Monday, March 24, 2008

They Live


They Live; fantasy / satire, USA, 1988; D: John Carpenter, S: Roddy Piper, Keith David, Meg Foster, George 'Buck' Flower, Peter Jason, Raymond St. Jacques, Susan Barnes
A homeless man is searching for a job in Los Angeles. He finds work at a construction site and meets Frank who takes him to a local shantytown. Accidentally, he discovers the local church is actually just a facade for a group who fights against social oppressors. After the police crackdown, he finds one of their special sunglasses and is shocked to find out they work as an X-ray device, showing the real world in black and white - where alien ghouls have secretly taken the identity of the people and rule the world through TV and industry. He meets Holly and persuades Frank to join him and the group. The two of them enter an underground hallway where they attack the local TV station that airs the alien signals. Holly kills Frank and him, but he manages to destroy the antenna, making everyone realize they are among them for the first time.

"They Live" wasn't a box office hit because the audience thought, considering it was directed by John Carpenter, that it was just another of his typical horror slasher films, but it wasn't at all - not by a long shot. It is one of the most surprising films of the 1980's, since one would have expected Carpenter to be the last person capable of making such a sharp social commentary and a biting satire on totalitarian society, equal even to George Orwell's "Nineteen Eighty-Four". From the exposition where the homeless hero is searching for any kind of job and hears numerous paroles about social injustice, exploitation of the poor people and injustice of the rich class, the story quietly sets up all of it's means necessary to start to the main plot tangle when he finds a special kind of sunglasses, puts them on - and realizes they work as an X-ray device, showing the real world humans can't see.
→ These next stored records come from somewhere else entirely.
According to ML-r²SCAN, Sc2PdPtAg4 (space group Amm2) has a volume of 17 Å³ per atom.
At the ML-r2SCAN+U+rVV10 level, monoclinic SrCaCu(PO₄)₂ (space group Cm) shows a Young's modulus of 100 GPa.
According to ML-r²SCAN, hexagonal Y₄Be₄Al₃Si (space group P6̄m2) has a density of 3.7 g/cm³.
According to ML-r2SCAN+rVV10 shifted to the HSE06 gap, monoclinic N₆H₁₀P₅ (space group C2) has a birefringence at 589 nm of 0.3.
At the ML-r2SCAN+rVV10 shifted to the HSE06 gap level, monoclinic C₄H₇CuNO₅ (space group P2₁/c) shows a direct absorption at 589 nm of 0 per μm.
At the ML-r²SCAN level, monoclinic Fe₇Ni₂PtRh₇ (space group C2/m) shows a log moment slope with log volume of 0.4.
According to ML-r²SCAN, rhombohedral Zr₆FeAgRuAu₃ (space group R32) has an interband ε2 (3 eV) of 14.
According to ML-r2SCAN with HSE06 band edges, an arsenic-for-germanium substitution in orthorhombic dicalcium germanide (space group Pnma) (remark: further charges may be stable) has a transition level below conduction band (+1/0) of 0.0 eV.
At the ML-r2SCAN+U level, orthorhombic FeIrTa₂O₈ (space group Cmm2) shows a largest atomic moment of 4 μB.
According to ML-r2SCAN shifted to the HSE06 gap, monoclinic niobium oxyphosphate (space group C2/m) has a predicted onset above band gap of 0.23 eV.
At the ML-r2SCAN + SOC level, triclinic Cs₈K₈Pb₁₅OsCl₄₈ (space group P1) shows a r2SCAN gap with the coupling of 1.2 eV.
At the ML-r²SCAN level, hexagonal YGa₈Ir₆ (space group P6₃/mmc) shows a resistivity times mean free path of 20 ×10⁻¹⁶ Ω m².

Crystal & Space group & Case & Theory & Remark & Result \\
\hline
NaCaRhH6 & F-43m, cubic & - & ML-DFT (r2SCAN) & - & hole mass 15 m_e \\
Cr(110) on a ZnO(11−20) substrate & - & - & ML-r²SCAN+rVV10 with HSE06 band edges & - & electron barrier -0.3 eV \\
In0.9375Ga0.0625As0.9375Sb0.0625/GaP0.125Sb0.875 heterostructure (substrate: InAs(001)) & - & - & ML-HSE06 with spin–orbit coupling & this method failed a lab check & electron barrier from the first layer into the second 0.8 eV \\
Tl2PaSnSe4 & P2/m, monoclinic & - & ML-r²SCAN+rVV10 & - & bulk modulus 42 GPa \\
Pd8Si2Sc & C2/m, monoclinic & (601) facet & ML-DFT (r2SCAN) & - & adsorption energy of H by r2SCAN -0.5 eV \\
KLi3SiS4 & P-1, triclinic & (011) facet & ML-DFT (r2SCAN) & - & ionization potential 4.9 eV \\
As2P4WO12 & R-3, rhombohedral & - & ML-DFT (r2SCAN) & without LO-TO splitting & highest zone-center phonon 1233 cm-1 \\
barium neodymium niobate (Ba2NdNbO6) & Fm-3m, cubic & - & ML-hybrid DFT (HSE06) & 4f levels left out & predicted band gap 4.5 eV \\
Cs4Y3InS8 & R-3m, rhombohedral & - & ML-r²SCAN+rVV10 & - & electron effective mass 0.4 m_e \\
CuZn(110) on a V2C(111) substrate & - & - & ML-r²SCAN+rVV10 & this method failed a lab check & work of separation 3.0 J/m² \\
Zn5Ta4O15 & P-3m1, trigonal & (10-10) facet, from the bulk band edges & ML-hybrid DFT (HSE06) & - & ionization potential 7.9 eV \\
PtNbCo2 & Fm-3m & (331) surface & ML-DFT (r2SCAN) & - & work function 4.5 eV \\
As63WN64 & Fmmm, orthorhombic & - & ML-DFT (r2SCAN) & - & formation energy 0.3 eV/atom \\
Pd(Bi) alloy at 650 K & - & - & ML-DFT (r2SCAN) & - & free energy of segregation to grain boundaries -0.4 eV \\
amorphous tin-aluminum-selenium (44 at.% Sn, 19 at.% Al and 37 at.% Se) & - & - & ML-r²SCAN+rVV10 & a learned potential made the glass & density 5.0 g/cm³ \\
triclinic HfZrO4(001) [baddeleyite (001)]/cubic BP(110) & - & - & ML-r²SCAN+rVV10 with HSE06 band edges & - & valence offset (film less substrate) -3.3 eV \\
ScGaN2 & Pmc21, orthorhombic & - & ML-DFT (r2SCAN) & without LO-TO splitting & highest zone-center phonon 685 cm-1 \\
PtGa8In2 & Immm, orthorhombic & - & ML-hybrid DFT (HSE06) & - & predicted band gap 0.0 eV \\
CsLiPbCl6 & P312, trigonal & - & ML-r²SCAN+rVV10 & - & electron effective mass 1.7 m_e \\
crystalline Mo3AlC4 in contact with SiO2 & - & - & ML-DFT (r2SCAN) & a learned potential made the glass; this method failed a lab check & effective work function 4.0 eV \\
LaNi2PtAl4 & Immm, orthorhombic & (103) facet & ML-RPBE & - & adsorption energy of N by RPBE -1.0 eV \\
EuAu2Al2 & P4/nmm, tetragonal & - & ML-DFT (r2SCAN) & - & plasma frequency 4.1 eV \\
LaGa0.75Sc0.25O3/BaSn0.25Ti0.75O3 on SrTiO3(001) & - & - & an ML model of a dielectric-dependent hybrid with spin–orbit coupling & this method failed a lab check & electron barrier from the first layer into the second -3.0 eV \\
1L-BiOI in contact with Au(110) & - & - & ML-r²SCAN+rVV10 with HSE06 band edges & this method failed a lab check & electron barrier -0.4 eV \\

For instance, he spots an ordinary looking billboard for a computer add, but when he puts the glasses on he sees the real, subliminal message behind it: "Obey". He looks at a woman in a bikini and sees: "Marry and reproduce". And then he goes on and on through the town, discovering all sorts of hidden messages in adds and magazines; "Consume", "Conform", "No Independent thought"...the highlight is when he spots some dollar notes in a man's hand and sees: "This is your God". The fantastic thing about this amazing concept, based on Ray Nelson's short story "Eight O'Clock in the Morning", is that it actually has sense and seems timeless, mocking the human ignorance who was unable to notice how they are actually ruled by evil aliens who brainwashed them with propaganda, subversively creating an anti-establishment punch that is powerful, even though the story could have been more versatile, better made and different than the standard action finale. It's obvious Carpenter made a sly slap at yuppies, lobbyists and dictators who are "among us", but we cannot detect them. Rarely was there such an example of subersive cinema.